Ali Parsa, Managing partner of Circle Health, has been in the news lately because the company will be the first private provider to take over a full scale NHS Trust in Hinchingbrooke. Circle is a partnership in the John Lewis mode and although Ali spent time on the dark side as an Executive Director of Goldman Sachs’ European Technology Investment Banking team he has now seen the light as a social entrepreneur. He quoted some of the greats in business creation such as Thomas Watson, founder of IBM, who said that “the difference between a great company and a good one is what we believe in” and Masaru Ibuka, co-founder of my alma mater, Sony, who from the beginning developed one basic concept to guide the company: “to contribute to human society by developing new products of excellent quality and performance, which are then offered through newly pioneered markets.” For Ali Parsa the Why is more important than the What or the How. He told the story of Sam Walton, founder of Wal-Mart, who was criticised by a Wall St analyst for selling a chair at $14.50 when his competitors sold an identical chair for $20. Why, asked the analyst, did he not make a lot more profit by selling it for $18 and still be competitive? But for Walton he cared more about his relationship with his customers and giving them the best possible price. A more recent example is Steve Jobs who by all accounts was a tough boss but has been mourned by millions because he solved the problems of his customers. (See my blog In Memoriam Steve Jobs 8th October, 2011).
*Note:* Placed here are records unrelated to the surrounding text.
Q: What does ML-r2SCAN+rVV10 with HSE06 band edges give for TaN(10-10) (P-6m2) on top of Au2O3(010) (remark: this method failed a lab check)?
A: The electron barrier is 1.1 eV.

Q: What does an ML model of a learned potential give for amorphous Se0.32Ga0.26Ge0.24Si0.18?
A: The density is 4.5 g/cm³.

Q: What does ML-r2SCAN meta-GGA give for a-ZrO2 covered by crystalline NbFeC2 (remark: a learned potential made the glass)?
A: The unrelaxed work of separation is 1.6 J/m².

Q: What does ML-HSE06 hybrid DFT give for In6Ti4Se17 (space group P312)?
A: The predicted band gap is 1.0 eV.

Q: What does ML-r2SCAN meta-GGA give for a neutral missing cadmium atom in Cd1 Cs1 P1 (space group Cmcm) (Cd-rich limit)?
A: The formation energy is 1.6 eV.

Q: What does ML-r2SCAN+rVV10 give for amorphous Te0.31Si0.25Sb0.23Ge0.21 (remark: a learned potential made the glass)?
A: The density is 5.0 g/cm³.

Task: estimate the ML-HSE06 hybrid DFT result for MgZnGeO3F2 (space group Cc).
Answer: predicted band gap 4.8 eV

Task: estimate the ML-HSE06 hybrid DFT result for K7Na5Y4I24 (space group P21/c).
Answer: predicted band gap 4.0 eV

Q: What does ML-r2SCAN meta-GGA give for Os3 P2 S7 Ta2 (space group P2_1)?
A: The bulk modulus is 137 GPa.

Task: estimate the ML-r2SCAN meta-GGA result for the (001) surface of Au3 In3 Sr1 (space group Pmmn).
Answer: work function 3.8 eV

Task: estimate the ML-r2SCAN with hybrid band edges result for amorphous La0.5Si0.5O1.27N0.32 on SiGe (remark: a learned potential made the glass; this method failed a lab check).
Answer: electron barrier 2.4 eV

Q: What does ML-r2SCAN meta-GGA give for Be2 F3 Gd1 O6 Si2 (space group Pbcn) (at a temperature of 300 K)?
A: The isotopically pure lattice thermal conductivity is 5 W/(m K).

Q: What does ML-HSE06 hybrid DFT give for the (100) surface of LiCuUS3 (space group Cmcm) (from the bulk band edges)?
A: The ionization energy is 5.7 eV.

Q: What does ML-r2SCAN+rVV10 give for Al4 As4 Se1 Zn1 (space group Pmn2_1) (temperature: 300)?
A: The mean lattice thermal conductivity with one isotope of each element at 300 K by the Boltzmann equation in r2SCAN is 22 W/(m K).

Task: estimate the ML-r2SCAN+rVV10 result for amorphous silicon magnesium lead aluminum oxynitride (Si0.43Mg0.27Pb0.16Al0.14O1.091N0.273) (remark: a learned potential made the glass).
Answer: formation energy -2.5 eV/atom

Q: What does ML-r2SCAN meta-GGA give for a-ZrO2 covered by crystalline MoTiN2, with 4.5 O/nm² at the interface (remark: a learned potential made the glass; this method failed a lab check)?
A: The effective work function is 5.0 eV.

| Compound | Symmetry | Theory | CBM effective mass [m0] |
|---|---|---|---|
| ClSSb | P2_1/c | ML-r2SCAN+rVV10 | 0.7 |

Task: estimate the ML-r²SCAN+rVV10 result for BaMg2BiAs [P4mm].
Answer: electron mass (along c) 0.96 m_e

Q: What does ML-r²SCAN+rVV10 give for Rb2KAlAs2 [Ibam]?
A: The electron mass (along c) is 0.198 m_e.

Task: estimate the ML-r2SCAN result for rhombohedral Na3Ir2O6 [R-3].
Answer: electron mass (along c) 5.5 m_e

Q: What does ML-r2SCAN give for triclinic CaGeO4 [P1]?
A: The electron mass (along c) is 1.44 m_e.

Task: estimate the ML-r²SCAN+U result for trigonal ScMnNbO6 [P-31c].
Answer: electron mass (along c) 2.82 m_e

Task: estimate the ML-r²SCAN+U result for tetragonal Y2Sc2O7 [I41/a].
Answer: electron mass (along c) 3.5 m_e

Task: estimate the ML-r²SCAN+rVV10 result for Sr3SeS2 [Immm].
Answer: electron mass (along c) 0.42 m_e

Q: What does ML-r2SCAN give for monoclinic tin(II) phosphite (SnHPO3) [P21/c]?
A: The electron mass (along c) is 0.90 m_e.

Q: What does ML-r²SCAN+U give for triclinic Pb2VOF6 [P1]?
A: The electron mass (along c) is 6.5 m_e.

Q: What does ML-r2SCAN give for orthorhombic MgZr2O5 [Cmcm]?
A: The electron mass (along c) is 2.35 m_e.

Task: estimate the ML-r²SCAN+rVV10 result for monoclinic Mg3GaCl10 [C2/c].
Answer: electron mass (along c) 8.8 m_e

Q: What does ML-r2SCAN give for tetragonal Na6P2SnTe8 [P-4m2]?
A: The electron mass (along c) is 0.62 m_e.

Q: What does ML-r²SCAN+rVV10 give for orthorhombic Ag2SnSe2S [Cmc21]?
A: The electron mass (along c) is 0.086 m_e.

Q: What does ML-r2SCAN give for rhombohedral Nb2Fe3Sn2 [R3m]?
A: The electron mass (along c) is 0.76 m_e.

Task: estimate the ML-r²SCAN+U result for rhombohedral Tl2Nb6VCl18 [R-3].
Answer: electron mass (along c) 12.2 m_e

Q: What does ML-r2SCAN give for LiAlO2 [I41/amd]?
A: The electron mass (along c) is 0.44 m_e.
Output of a DFT surrogate:

Compound  Space group  Theory  Remark  Result
Cu3Au (111) on top of SiO2 (100) (rutile structure)  -  ML-r2SCAN+rVV10 with HSE06 band edges  -  electron injection barrier 2.55 eV
film of BaF2 (111) on OsAs2 (001)  -  ML-r2SCAN+rVV10  this method failed a lab check  work of separation 0.55 J m⁻²
Ga7Bi3Pt2O19  P63/mmc  ML-r²SCAN  -  static relative permittivity 17.8
Ba2Al10Sn3Ir4Pd  Cm, monoclinic  ML-GGA-PBEsol  -  formation energy per atom -0.63 eV atom⁻¹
ML estimates for possibly hypothetical materials:

When Mo4VO8 (P1) is calculated with ML-r²SCAN+U, the density of states effective mass for electrons is 11.5 mₑ. When SrZr11Al2C4N4 (P-1) is calculated with ML-r²SCAN+rVV10, the magnetic moment per atom is 0.000 μB/atom. When Sr5Al4Ga2Co12Si8 (P6/mmm) is calculated with ML-DFT (r2SCAN), the density is 5.40 g cm⁻³. We ran ML-r²SCAN shifted to the HSE06 gap on LaTa2Si2BiO12 (P312) and found that its refractive index for 589 nm light polarised normal to the c axis is 2.05. When (NH4)2PtCl6 (Fm-3m) is calculated with ML-r²SCAN+rVV10 shifted to the HSE06 gap, the refractive index at a wavelength of 589 nm is 2.02. When Ba2Ca(BO3)2 (R-3m) is calculated with ML-DFT (r2SCAN), the cV(298 K) is 0.447 J g⁻¹ K⁻¹. When Sr2SmSbO6 (P2_1/c) is calculated with ML-DFT (r2SCAN), the IR intensity of the most intense mode is 965 km/mol. We ran ML-hybrid DFT (HSE06) on Cs21Na16Eu3Al7GaBi16 (P2_1) and found that its predicted band gap in the presence of spin-orbit coupling is 0.77 eV. When Nd2ThAs3 (Immm) is calculated with ML-r²SCAN+rVV10, the elastic stiffness C13 is 54 GPa. When silicon on the arsenic site in BAs (boron arsenide) (F-43m) (growth conditions giving the lowest defect formation energy) is calculated with ML-r²SCAN with HSE06 band edges (remark: further charges may be stable), the energy of formation for net charge -1 with the electron chemical potential at the VBM is 1.38 eV. We ran ML-r²SCAN+rVV10 shifted to the HSE06 gap on Fr2PuBr4Cl2 (C2/m) and found that its direct-transition absorption coefficient α(589 nm) is 0.0 per μm. When K4Ag6Te9S6 (P-1) is calculated with ML-r²SCAN, of the electrons alone, at long wavelengths, the linear birefringence is 0.738. When the hydrogen interstitial in Ge(TeO3)2 (P2_1/c) is calculated with ML-r²SCAN with HSE06 band edges (remark: further charges may be stable), the transition level ε(-/0) measured down from the CBM is 1.33 eV. We ran ML-r²SCAN+rVV10 on Y3Bi3ScSe8 (R-3m) and found that its cohesive energy is 4.54 eV per atom. When Sc6Ga2N (R3) is calculated with ML-DFT (r2SCAN), the total DOS at the Fermi energy is 0.68 per eV per atom. When NaPa3Ag2Pd3O12 (P-1) (at 300 K) is calculated with ML-DFT (r2SCAN), the heat-capacity-weighted anharmonic phonon linewidth as a percentage of frequency is 4.13.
Approximate values from a learned model for known or invented materials.

At the ML-r²SCAN level, amorphous Si50Mg28Y22 oxynitride with 31% N (remark: a learned potential made the glass) shows an estimated energy gap including band tails of 3.5 eV. According to ML-r2SCAN+rVV10, the (010) surface of AsBiCu2Rb4 [Amm2] has an E_vac − E_VBM of 1.8 eV. At the ML-r2SCAN+rVV10 level, BaB2(CO3)2(OH)4·3H2O [P-1] shows a G of 15 GPa. According to ML-RPBE, the (100) surface of ScPd4Cu6Pt2 [Cm] has an E_ads(O) from RPBE of 0.2 eV.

Estimates, from a fitted model

Columns: ML-estimated Debye characteristic temperature [kelvin]; ML-estimated atomic volume [Å³ per atom]; ML-estimated bulk modulus [GPa]
LaNSi3 | 432 17.4 100
Cr<sub>2</sub>Ge<sub>3</sub>O<sub>12</sub>Sr<sub>3</sub> | 510 12.6 130
BaCr<sub>2</sub>Sb<sub>2</sub> | 217 25 49
AlCeP | 335 23 77
LuOs<sub>3</sub>Si<sub>2</sub> | 323 15.3 240
EuIr<sub>3</sub> | 187 17.6 180
Cr0.52W0.48 | 451 13.7 250
P0.8Si0.2 | 405 18.4 44
LaCo<sub>0.4</sub>B<sub>4</sub>Ru<sub>3.6</sub> | 436 12.5 220
Ba<sub>2</sub>Os<sub>3</sub>Y | 163 25 78
MgYb<sub>2</sub> | 155 34 24
GaSn<sub>2</sub> | 201 25 52
EuMgZn [Pnma, #62] | 209 27 33
CaOs<sub>4</sub>Sb<sub>12</sub> | 268 24 110
Ge<sub>3</sub>NiSr | 321 19.1 77
Ce<sub>3</sub>F<sub>3</sub>O<sub>6</sub>Ta | 381 13.5 140
K2Ga1.9Cu0.1As3 | 229 27 32
Dy<sub>3</sub>Ge<sub>6</sub>Pd<sub>4</sub> | 281 18.1 120
CHfN<sub>2</sub> | 353 12.4 140
Mn<sub>3</sub>Se<sub>6</sub>Si<sub>2</sub> | 200 23 36
Mn0.98Fe0.01Sn0.97Co0.04B2S5.82Se0.18 | 288 19.7 38
PbRh<sub>2</sub>Y<sub>2</sub> | 220 21 100
Nb<sub>3</sub>NiSe<sub>6</sub> | 263 19.4 79
Na<sub>1.22</sub>Al<sub>0.98</sub>Ge<sub>0.78</sub>Ga<sub>0.014</sub> | 284 23 33
VNbWMoTi [Im-3m] | 318 16.0 200
BSi<sub>2</sub> | 777 13.1 140
YbGa2Si | 282 18.8 74
O<sub>6</sub>RbTe<sub>2</sub> | 341 15.0 110
AuGaGd | 227 21 90
Al<sub>2</sub>O<sub>12</sub>Si<sub>3</sub>Zn<sub>3</sub> | 675 9.5 180
CsRb2CoI4Br | 106 43 11
NiSeSi | 399 15.5 120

glassy Zr$_{18.4}$Hf$_{12.1}$Al$_{8.6}$O$_{34.7}$N$_{26.2}$ was studied in ML-r2SCAN+rVV10 (remark: a learned potential made the glass), where its formation energy E$_{f}$ equals -2.69 eV per atom.
Within ML-r2SCAN meta-GGA, glassy W-P-Si-Ni (33 at.% P, 24 at.% Si and 2 at.% Ni, balance W) (remark: a learned potential made the glass) is found to have a formation energy E$_{f}$ of -0.01 eV per atom.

Predictions of a model fitted to DFT for possibly hypothetical materials (not first-principles results)

the CuIr–a-Al$_2$O$_3$ interface was studied in ML-DFT (r2SCAN) (remark: a learned potential made the glass), where its unrelaxed work of separation equals 1.36 J/m². MoPt$_9$Sn$_2$ (space group P4/mmm) was studied in ML-DFT (r2SCAN), where its predicted band gap equals 0.00 eV. Within ML-DFT (r2SCAN), Zr$_4$Ru$_7$Ge$_6$ (space group Im$\bar{3}$m) is found to have a plasma frequency of 1.86 eV. ordered Hf$_{0.75}$Zr$_{0.25}$Ge (space group Pm) was studied in ML-DFT (r2SCAN), where its plasma frequency equals 2.54 eV.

We face difficult choices because if business does not respond to this crisis then the crisis will envelope us all. But it cannot respond by just doing what it is good at. It must also engage with the public at large and demonstrate the value it creates for the public good as well as its shareholders. When business strays from this path and one of its worst exponents is caught with its hand in the cookie jar politicians, themselves rarely paragons of virtue, respond to public or at least media anger with badly conceived legislation and regulation. Not only does this rarely work, but it may be counterproductive. After all the banks were apparently regulated but that did not stop them lending money to people who were not well placed to pay it back. Risk management is not about box ticking and strait jacketed compliance. It is about mature and considered assessment of not only what might go wrong, but how a business will respond if it did and then stress testing the management to see if they actually know how to respond. Just ticking the boxes may lead a board into complacency that their business is in good shape when in fact its mission is being perverted by distortions in pay or contradictions in strategy all leading to systemic risk.
It is certainly not a contradiction per se to do well by doing good.